I’m on a cluster where MPI transport is significantly faster than TCP transport, and I’d like to keep my interactive Jupyter-based workflow for parallel work. A key thing is I don’t want to be doing any intercommunication “by hand”, I just want to use normal Julia Distributed constructs like @everywhere
, pmap
, etc… and have those be transfering objects for me (via MPI transport).
MPIClusterManagers.jl has MPIManager
which can set up something like:
1) MPI
__________
/ | worker |
kernel - | worker |
\ | worker |
----------
but the kernel is not part of the MPI pool so distributing work from the kernel happens via slow TCP.
Something better (dask-mpi and ipyparallel have something like this I believe):
2) MPI
_______________________
| / worker |
kernel - | controller - worker |
| \ worker |
-----------------------
where theres one slow TCP send to the controller but then data is scatterred via fast MPI by the controller to the workers. Is there anything like this in Julia?
Finally, maybe the most ideal thing (but maybe hardest) to me seems like if the Jupyter kernel could just be part of the MPI pool, like:
3) MPI
_____________________
| / worker |
| kernel - worker |
| \ worker |
---------------------
I actually hacked together something like this which works by making a custom kernel.json file, but its pretty brittle and hangs when the kernel is shutdown / restarted and not super usable. Is anyone aware of something like this done better by someone?
Thanks.
2 Likes
Unfortunately, there isn’t a great way to do this, though option 3 sounds like the simplest way forward. This does sound like a good item for the JuliaHPC call if you would to join.
1 Like
Thanks for the tip, will try to join!
Option 3 should also be doable at NERSC, we allow for Jupyter jobs where the kernel runs in an srun
job. I can talk with some of the folks that have set it up.
1 Like
There is a function in the IJulia.jl build script for adding custom Jupyter kernels:
https://github.com/JuliaLang/IJulia.jl/blob/master/deps/kspec.jl
It might be possible to use or adapt that.
Thanks (sorry I couldn’t join today in the end). For definiteness, here’s my suboptimal solution for (3):
# mpi_kernel.jl
using Distributed, MPI, MPIClusterManagers
MPI.Init()
manager = MPIClusterManagers.start_main_loop(
MPI_TRANSPORT_ALL,
stdout_to_master=true,
stderr_to_master=true
)
include("/global/homes/m/marius/.julia/packages/IJulia/e8kqU/src/kernel.jl")
and
# kernel.json
{
"display_name": "Julia 1.6.1 (MPI)",
"argv": [
"srun",
"/global/u1/m/marius/src/julia-1.6.1/bin/julia",
"-i",
"--color=yes",
"--project=@.",
"/global/u1/m/marius/.local/share/jupyter/kernels/julia-1.6-mpi/mpi_kernel.jl",
"{connection_file}"
],
"language": "julia",
"env": {},
"interrupt_mode": "signal"
}
So basically the kernel srun’s the mpi_kernel.jl
file, rank-0 becomes the actual kernel which calls the IJulia file that would have originally been called, and the other ranks connect back as workers. It works but the downsides are:
- Its a different kernel so gets saved to the notebook file, so if you open the same notebook outside of an MPI environment it’ll basically crash.
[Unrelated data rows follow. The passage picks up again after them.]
Relaxed structures from a DFT study of an adlayer of SiCl on Si-terminated MnP-type RhSi(011) (axes b < a < c)

They can include metastable forms and reference structures, such as a clean host or a free molecule. Learned potentials proposed many of the starting structures, and made any amorphous part.

A slab (Cl12Rh48Si60), relaxed in rev-vdW-DF2 with the first 48 atoms held:
120
Lattice="13.2151 0 0 -5.5688 11.9845 0 0 0 25" pbc="T T F"
Si 12.645 1.027 6
Si 5.431 1.414 6
Si 7.949 4.023 6
Si 0.735 4.41 6
Si 3.253 7.019 6
Si 9.255 7.406 6
Si -1.443 10.016 6
Si 4.559 10.403 6
Rh 10.353 0.718 6.726
Rh 1.421 2.201 6.726
Rh 5.657 3.714 6.726
Rh 9.94 5.197 6.726
Rh 0.961 6.71 6.726
Rh 5.244 8.194 6.726
Rh -3.735 9.707 6.726
Rh 0.548 11.19 6.726
Rh 3.475 0.243 6.992
Rh 7.711 1.756 6.992
Rh -1.221 3.239 6.992
Rh 3.015 4.752 6.992
Rh 7.298 6.235 6.992
Rh -1.681 7.748 6.992
Rh 2.602 9.231 6.992
Rh 6.838 10.744 6.992
Si 3.701 2.543 7.718
Si 9.702 2.93 7.718
Si -0.995 5.539 7.718
Si 5.006 5.926 7.718
Si 7.524 8.535 7.718
Si 0.31 8.922 7.718
Si 2.828 11.531 7.718
Si -4.386 11.918 7.718
Si 0.161 2.173 8.795
Si 6.162 2.559 8.795
Si 8.68 5.169 8.795
Si 1.466 5.556 8.795
Si 3.984 8.165 8.795
Si -3.23 8.552 8.795
Si -0.712 11.161 8.795
Si 5.289 11.548 8.795
Rh 6.848 0.35 9.521
Rh 11.084 1.863 9.521
Rh 2.152 3.346 9.521
Rh 6.388 4.859 9.521
Rh -2.544 6.343 9.521
Rh 1.692 7.856 9.521
Rh 5.975 9.339 9.521
Rh -3.004 10.852 9.521
Rh 4.21 1.409 9.791
Rh 8.461 2.891 9.778
Rh -0.462 4.41 9.777
Rh 3.75 5.934 9.793
Rh 8.045 7.414 9.801
Rh -0.931 8.886 9.822
Rh 3.363 10.39 9.789
Rh 7.577 11.922 9.793
Si 4.409 3.729 10.422
Si 8.23 9.725 10.449
Si 1.09 10.049 10.446
Si 9.159 0.681 10.531
Si 10.463 4.092 10.451
Si 5.726 7.092 10.549
Si 1.898 1.091 10.56
Si -0.271 6.668 10.608
Si 5.601 0.373 11.541
Si 6.971 3.739 11.464
Si -2.459 9.725 11.507
Si 11.589 0.756 11.602
Si 0.933 3.312 11.645
Si 9.475 6.384 11.597
Si 2.167 6.733 11.641
Si 4.787 9.3 11.638
Rh -1.419 3.052 12.222
Rh 3.343 0.077 12.324
Rh 2.939 4.498 12.299
Rh 7.159 6.099 12.294
Rh 2.451 9.076 12.335
Rh 7.648 1.534 12.405
Rh 5.036 2.518 12.438
Rh 6.747 10.531 12.353
Rh 9.13 4.1 12.507
Rh -1.782 7.564 12.507
Rh 8.798 8.541 12.491
Rh -0.23 10.081 12.55
Rh 4.133 11.525 12.703
Rh 0.622 1.022 12.751
Rh 0.191 5.433 12.768
Rh 4.424 6.974 12.75
Si 5.321 4.795 13.118
Si 1.748 11.296 13.09
Si -4.141 10.834 13.199
Si 2.906 2.266 13.334
Si 9.853 1.978 13.356
Si -2.158 5.324 13.394
Si 0.509 7.963 13.374
Si 6.638 8.257 13.387
Si 6.63 2.677 14.242
Si -0.392 3.414 14.336
Si 7.595 4.849 14.264
Si -2.886 8.732 14.323
Si -1.717 10.811 14.274
Si 6.34 11.806 14.313
Si 3.144 5.661 14.379
Si 3.516 9.923 14.383
Si 1.336 2.062 14.912
Si 1.016 6.342 14.888
Si 4.885 8.136 14.86
Si 11.176 1.933 15.241
Cl 10.743 5.253 15.502
Cl 3.872 4.48 15.976
Cl 2.258 10.394 16.011
Cl 6.781 10.652 16.043
Cl 7.536 5.681 16.148
Cl 6.617 2.005 16.192
Cl -1.302 11.523 16.155
Cl -3.286 8.341 16.311
Cl 1.342 1.262 16.801
Cl 0.451 6.139 16.859
Cl 4.755 7.626 16.855
Cl 10.522 1.783 17.203

A slab (Cl12Rh48Si60), relaxed in rev-vdW-DF2 with the first 48 atoms held:
120
Lattice="13.2151 0 0 -5.5688 11.9845 0 0 0 25" pbc="T T F"
Si 12.645 1.027 6
Si 5.431 1.414 6
Si 7.949 4.023 6
Si 0.735 4.41 6
Si 3.253 7.019 6
Si 9.255 7.406 6
Si -1.443 10.016 6
Si 4.559 10.403 6
Rh 10.353 0.718 6.726
Rh 1.421 2.201 6.726
Rh 5.657 3.714 6.726
Rh 9.94 5.197 6.726
Rh 0.961 6.71 6.726
Rh 5.244 8.194 6.726
Rh -3.735 9.707 6.726
Rh 0.548 11.19 6.726
Rh 3.475 0.243 6.992
Rh 7.711 1.756 6.992
Rh -1.221 3.239 6.992
Rh 3.015 4.752 6.992
Rh 7.298 6.235 6.992
Rh -1.681 7.748 6.992
Rh 2.602 9.231 6.992
Rh 6.838 10.744 6.992
Si 3.701 2.543 7.718
Si 9.702 2.93 7.718
Si -0.995 5.539 7.718
Si 5.006 5.926 7.718
Si 7.524 8.535 7.718
Si 0.31 8.922 7.718
Si 2.828 11.531 7.718
Si -4.386 11.918 7.718
Si 0.161 2.173 8.795
Si 6.162 2.559 8.795
Si 8.68 5.169 8.795
Si 1.466 5.556 8.795
Si 3.984 8.165 8.795
Si -3.23 8.552 8.795
Si -0.712 11.161 8.795
Si 5.289 11.548 8.795
Rh 6.848 0.35 9.521
Rh 11.084 1.863 9.521
Rh 2.152 3.346 9.521
Rh 6.388 4.859 9.521
Rh -2.544 6.343 9.521
Rh 1.692 7.856 9.521
Rh 5.975 9.339 9.521
Rh -3.004 10.852 9.521
Rh 4.235 1.413 9.817
Rh 8.456 2.935 9.825
Rh -0.457 4.409 9.808
Rh 3.748 5.884 9.839
Rh 8.058 7.413 9.767
Rh -0.944 8.914 9.79
Rh 3.343 10.402 9.797
Rh 7.577 11.896 9.813
Si 5.769 7.08 10.421
Si 9.089 0.73 10.473
Si 1.948 1.089 10.455
Si 10.467 4.081 10.511
Si -0.279 6.716 10.45
Si 8.257 9.69 10.52
Si 1.034 10.089 10.536
Si 4.417 3.686 10.569
Si 11.582 0.741 11.514
Si 2.228 6.727 11.525
Si 5.661 0.382 11.634
Si 1.018 3.38 11.64
Si 6.938 3.752 11.635
Si 9.479 6.364 11.599
Si 4.739 9.36 11.589
Si -2.437 9.757 11.614
Rh 7.172 6.13 12.211
Rh 3.322 0.088 12.333
Rh -1.322 3.038 12.325
Rh 2.462 9.04 12.313
Rh 7.619 1.563 12.435
Rh -1.758 7.543 12.353
Rh 0.596 1.028 12.515
Rh 0.293 5.531 12.489
Rh 4.465 7.063 12.506
Rh 6.686 10.499 12.458
Rh 4.091 11.53 12.495
Rh 9.192 4.089 12.589
Rh 8.811 8.562 12.598
Rh 2.947 4.587 12.708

- There’s not any way to control how many workers you get, you just get the entire allocation that the job was submitted with. It would be nicer if you could somehow delay spawning the workers until you’re actually in the notebook and could choose how many you want.
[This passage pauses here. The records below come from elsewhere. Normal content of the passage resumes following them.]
Si 9.528 9.848 12.593
Bi 2.286 6.405 12.708
O 6.559 7.112 12.914
O 5.435 9.674 12.887
O 8.179 5.057 12.963
O 3.355 3.43 13.241
Si 8.602 3.497 13.299
Si 5.251 8.078 13.269
O 8.215 9.929 13.441
O 0.325 9.633 13.583
Bi 2.24 1.667 13.762
O 10.097 3.378 13.891
Na 6.728 0.833 14.321
O 7.582 2.977 14.461
O 2.183 8.132 14.683
Na 7.835 8.207 14.84
O 5.114 7.993 14.865
Si 0.662 8.688 14.868
O 10.193 7.38 14.995
O 3.648 1.185 15.189
Bi 6.347 4.483 15.588
O 7.715 6.051 15.704
O 3.318 5.699 15.757
Bi 10.061 2.345 15.898
Hf 3.562 7.681 16.14
O 1.675 2.782 16.204
O 0.632 9.644 16.181
Hf 9.504 6.17 16.514
O 9.37 4.098 16.733
Hf 2.725 4.343 17.044
O 3.989 9.53 16.986
Hf 3.269 0.915 17.15
O 6.936 3.259 17.215
O 1.016 5.356 17.333
O 7.455 10.029 17.331
O 9.405 7.977 17.53
O 4.855 4.627 17.619
O 4.96 7.361 17.595
O 5.157 0.939 18.017
O 2.05 7.68 17.991
Hf 0.656 9.123 18.14
Hf 5.792 9.339 18.078
O 3.377 2.708 18.242
O 9.544 2.013 18.272
O 1.831 0.22 18.352
O 8.516 5.828 18.353
Hf 5.497 2.86 18.617
Hf 8.553 3.793 18.687
Hf 8.232 0.592 18.97
Hf 5.146 6.064 19.09
Hf 1.245 6.098 19.197
Na 1.151 2.148 19.413
O 3.135 5.308 19.424
Hf 8.565 7.518 19.384
O 6.552 7.594 19.364
O 7.241 2.276 19.463
O 9.771 9.899 19.529
O 6.514 4.641 19.62
O 10.317 4.519 19.668
O 6.658 10.051 19.744
O 0.037 7.533 19.763
O 1.421 0.816 21.284
O 4.933 0.811 21.288
O 8.433 0.815 21.286
O 1.416 6.064 21.281
O 4.932 6.06 21.283
O 8.42 6.066 21.284
O 1.421 3.54 21.475
O 4.924 3.534 21.473
O 8.422 3.539 21.477
O 1.427 8.79 21.471
O 4.929 8.787 21.476
O 8.428 8.789 21.481
Hf 3.173 4.654 21.762
Hf 6.673 4.657 21.767
Hf 10.171 4.658 21.765
Hf 3.178 9.906 21.768
Hf 6.68 9.906 21.77
Hf 10.177 9.91 21.768
Hf 1.422 2.073 22.866
Hf 4.925 2.073 22.867
Hf 8.425 2.072 22.867
Hf 1.424 7.324 22.861
Hf 4.927 7.32 22.865
Hf 8.426 7.32 22.869
O 3.175 0.781 23.235
O 6.681 0.782 23.239
O 10.178 0.782 23.242
O 3.174 6.031 23.227
O 6.675 6.031 23.241
O 10.171 6.032 23.237
O 3.174 3.222 23.293
O 6.671 3.224 23.296
O 10.172 3.224 23.294
O 3.175 8.47 23.293
O 6.675 8.472 23.298
O 10.18 8.473 23.294

A slab (Bi4Hf24Na4O104Si24), relaxed in r2SCAN:
160
Lattice="10.5 0 0 0 10.5 0 0 0 29" pbc="T T F"
O 8.869 8.301 5.244
O 10.175 5.834 5.365
O 0.759 0.532 5.502
O 0.396 3.266 5.547
O 6.502 7.397 5.492
O 6.655 10.052 5.494
O 6.299 2.237 5.631
O 8.28 4 5.646
O 0.887 8.255 5.806
Si 10.03 7.358 5.932
Si 7.415 8.677 5.889
Si 9.808 4.388 6.04
O 5.803 4.938 6.043
Si 6.811 3.659 6.237
Si 0.844 1.93 6.352
Si 6.358 0.833 6.476
Si 0.954 9.727 6.487
Si 6.037 6.415 6.687
O 2.39 1.992 6.915
O 4.859 0.7 7.192
O 2.43 9.941 7.155
O 4.779 7.23 7.329
O 7.738 0.859 7.374
O 9.678 7.114 7.495
O 7.6 8.695 7.531
O 10.159 9.803 7.51
Si 3.263 0.778 7.626
O 10.222 1.77 7.552
O 9.866 4.404 7.655
O 6.827 3.411 7.834
O 7.197 6.24 7.845
Si 9.21 0.554 8.021
Si 8.287 7.394 8.264
O 2.878 5.903 8.396
O 4.265 3.652 8.653
Si 3.914 7.117 8.672
O 1.526 3.7 8.845
Si 0.001 4.196 9.095
Si 2.921 4.448 9.126
Si 5.89 3.531 9.181
O 2.929 8.296 9.18
O 3.037 0.924 9.25
O 9.095 0.469 9.604
O 8.605 7.561 9.814
O 9.646 3.125 9.925
O 10.441 5.576 9.939
O 4.95 6.987 9.921
O 6.242 4.839 10.072
O 6.343 2.329 10.175
O 0.546 8.07 10.422
Si 9.719 1.657 10.575
Si 9.916 6.936 10.606
Si 2.13 8.319 10.592
Si 2.333 0.821 10.731
O 2.877 4.711 10.708
O 0.762 1.258 10.773
Si 5.741 6.053 11
O 2.364 9.766 11.235
Na 7.792 9.663 11.414
O 8.582 1.603 11.696
Si 6.985 2.132 11.708
O 6.891 6.905 11.725
O 2.66 7.227 11.676
O 3.119 1.647 11.847
Si 3.087 5.664 11.98
O 9.445 6.749 12.124
O 6.274 0.769 12.227
O 4.708 5.667 12.193
O 6.94 3.427 12.628
Si 8.009 6.91 12.933
O 2.378 5.155 13.29
Si 3.102 1.572 13.507
O 7.981 8.412 13.577
Na 3.199 8.468 13.842
O 3.863 0.208 14.014
O 1.568 1.575 14.03
O 3.953 2.835 14.014
O 9.421 2.959 14.014
O 7.804 5.799 14.051
Bi 6.045 0.257 14.285
Hf 7.667 3.756 14.555
Hf 3.619 4.631 14.798
O 6.738 2.019 15.085
O 3.974 6.676 15.051
Bi 0.261 2.434 15.444
O 5.602 4.521 15.563
Bi 8.504 8.264 15.778
O 2.325 4.13 16.185
O 9.422 10.053 16.196
O 8.791 4.127 16.329
Bi 5.531 6.477 16.434
O 6.659 9.152 16.352
Na 5.697 2.671 16.929
O 7.975 6.477 17.792
O 4.54 0.584 17.9
O 0.658 1.001 17.912
O 4.016 5.833 17.884
O 0.717 6.137 17.923
O 7.641 1.027 18.003
Hf 9.355 4.96 18.026
Hf 2.223 4.717 18.132
Na 2.355 9.958 18.099
Hf 6.225 9.98 18.193
Hf 9.486 10.381 18.206
O 0.466 3.692 18.526
O 0.1 8.852 18.719
O 5.574 8.164 18.797
O 7.969 9.118 19.024
O 2.817 3.026 19.056
O 5.737 2.974 19.206
O 8.433 3.805 19.276
O 2.672 8.221 19.408
Hf 4.263 1.696 19.575
Hf 0.925 2.016 19.564
Hf 4.174 6.959 19.62
Hf 7.581 7.224 19.585
Hf 0.865 7.313 19.585
Hf 7.508 2.183 19.657
O 9.518 1.044 20.009
O 2.428 5.74 20.049
O 9.446 6.297 20.021
O 5.991 0.521 20.122
O 2.446 0.728 20.118
O 6.006 6.045 20.16
O 0.713 1.917 21.737
O 4.217 1.912 21.736
O 7.721 1.916 21.74
O 0.717 7.167 21.749
O 4.219 7.162 21.745
O 7.724 7.165 21.744
O 0.72 4.64 21.945
O 4.216 4.636 21.934
O 7.722 4.639 21.939
O 0.721 9.887 21.936
O 4.222 9.885 21.931
O 7.725 9.887 21.934
Hf 2.471 0.502 22.216
Hf 5.973 0.503 22.22
Hf 9.472 0.506 22.223
Hf 2.47 5.754 22.232
Hf 5.969 5.753 22.226
Hf 9.471 5.756 22.233
Hf 0.718 3.164 23.327
Hf 4.217 3.164 23.322
Hf 7.719 3.167 23.326
Hf 0.722 8.421 23.331
Hf 4.223 8.418 23.326
Hf 7.724 8.419 23.327
O 2.467 1.871 23.687
O 5.968 1.872 23.692
O 9.469 1.874 23.697
O 5.966 4.313 23.749
O 2.471 7.125 23.703
O 5.974 7.123 23.697
O 9.47 7.126 23.707
O 2.474 9.568 23.75
O 5.972 9.565 23.748
O 2.471 4.313 23.759
O 9.468 4.316 23.759
O 9.472 9.57 23.754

- It doesn’t shut down cleanly, so to restart it, you have to resubmit your entire batch job (or maybe do some
kill
ing, haven’t figured out exactly how; ths is probably the most annoying issue)
If these were solved, definitely I think you could use that IJulia code to automate making such kernels.
Are you running the Jupyter session from within an salloc
? or does the srun
do the allocation?
From within (via a JupyterHub instance managed by them).
I did a little of reading the other day and I think one way to fix my 2nd issue above is to only initially spawn the kernel with one MPI process, then provide a command to spawn additional workers which would call MPI_Comm_spawn
, and then use MPI_Intercomm_merge
to merge the newly created comm back into the main global one which (presumably) is being used by Julia to serialize objects to workers. I may have missed some hitch in this plan though.
1 Like
I think the best solution in this case would look similar to LLNL’s bridge kernel, which they explain a bit in this paper (it may even be possible to reuse some of those parts).